FROM WILLIAM: I just finished working with a wonderful boy, here in our Son-Rise Program Intensive playroom. One of his main challenges was attention span, it was very short.

During my time with him, he was isming pretty strongly – sitting at the table that was covered with an assortment of different objects. A plastic plate, three or four figurines, bells, a harmonica, a piece of red ribbon, a hair band, etc. His ism consisted of picking up an object, tapping it on the side or top of the table, putting it down and then picking up another object to tapping with. He did this over and over again while also blowing on a kazoo that made a whizzing sound.

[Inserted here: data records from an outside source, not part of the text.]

Computed values

[r2SCAN] IrPd2Zn5 in I4/mmm: volume = 13.8 Å³ per atom
[PBEsol] Mg3ZrPt2 in Pmc21: lowest optical phonon at the zone centre (negative if imaginary) = 43.68 cm⁻¹
[r2SCAN] Pt2Se3Te in P2/m, monoclinic, two-dimensional crystal, 2L: density of states within about 0.2 eV of the Fermi level = 0.176 states/eV per atom
[r2SCAN] Si4C3Ge in Amm2, orthorhombic: density of states within about 0.4 eV of the Fermi level = 0.098 states/eV per atom
[r2SCAN] Ti2AlC in R-3m, neutral N interstitial, 28-atom cell, from the pure elements: formation energy = -1.24 eV
[mTASK] NbS2H in R3m, rhombohedral: calculated smallest direct gap = 2.963 eV
[PET-OMat-S (machine-learned potential)] LaRh2SbAs in P4/nmm, tetragonal, (100) face, 4.4 Å thick film: surface energy = 0.80 J/m²
[HSE06] In3Ga2P2As3 in Cm, monoclinic: calculated band gap = 0.96 eV
[r2SCAN] HfFe4Pt in F-43m, cubic: lattice constant a = 6.883 Å
[PBEsol] TiMo in Pmmn, (010) surface, 8.9 Å film: surface energy = 2.48 J/m²
[r2SCAN+SOC] Pd3Au4AgSn8 in P-3m1, trigonal, Ga substitutional on Sn (Ga_{Sn}) (site 4 of 4), 1 of 24 replaced: density of states within about 0.4 eV of the Fermi level = 0.360 states/eV per atom
[r2SCAN] La6AsP2Te3 in P-1, triclinic: density of states within about 0.4 eV of the Fermi level = 0.410 states/eV per atom
[MACE-MPA-0 (machine-learned potential)] Nb2CrRuN2 in P4mm, tetragonal: volume = 11.7 Å³ per atom
[r2SCAN] Rb2ScAgF6 in R-3, rhombohedral: formation energy = -3.20 eV per atom
[OFR2] B8 AlAs: density of states within about 0.4 eV of the Fermi level = 0.218 states/eV per atom
[r2SCAN] Fe3Al2B2 in Cmmm, orthorhombic, (110) face, 5.7 Å thick film (remark: doubtful): work function = 4.54 eV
Computed values

wurtzite MgSe (space group No. 186), ε$_{biax}$ = +2.4% in the (11$\bar{2}$0) plane
functional: DFT-r2SCAN
remark: without LO-TO splitting
highest phonon wavenumber at q = 0 (without LO–TO splitting): 293 cm^-1

WMo$_{3}$N$_{4}$ (space group No. 164)
functional: MACE-MPA-0 (machine-learned potential)
remark: without LO-TO splitting
highest phonon wavenumber at q = 0 (without LO–TO splitting): 616 cm^-1

BaMn$_{2}$Bi$_{2}$ (space group No. 164)
functional: SevenNet-0 (machine-learned potential)
remark: not the ground state; without LO-TO splitting
highest phonon wavenumber at q = 0 (without LO–TO splitting): 157 cm^-1

CoGe (space group No. 62), -3% (010) biaxial strain, out-of-plane dimension fixed
functional: PET-OMAD-S (machine-learned potential)
remark: without LO-TO splitting
highest phonon wavenumber at q = 0 (without LO–TO splitting): 340 cm^-1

As I joined him he would occasionally look up at me and then back down and continue tapping. I would celebrate his eye contact and then go back to tapping and gently blowing on my pretend kazoo – this continued for quite a while. At one point I decide to hold on celebrating as my first response when he looked at me and instead to just do anything that I thought would be fun and possibly interesting to him. So the next time he looked at me I blow the kazoo out of my mouth and across the room. He just continued to look at me. I ran and got the kazoo and blow it across the room again. He continued to look and then went back to isming. I stopped building and went back and joined him. A few minutes later he looks up again and I do the same thing – with a lot of fun I blow the kazoo out of my mouth and across the room. He continued to look and I continued to have fun blowing the kazoo across the room. We continued this dance between him isming and him watching me be silly as I blow the kazoo and other objects across the room. Gradually he stayed looking longer, smiling at times and acting excited, especially when I started throwing cuddly toys across the room.

Because his attention span was so short I simply worked on him looking at me, so all I did was give him something to look at.

Be fun, be silly, act crazy, enjoy yourself…give your child something interesting to look at or to interact with you around. (Note: Asking them a question is not being interesting – it’s asking them to be interesting for you!!)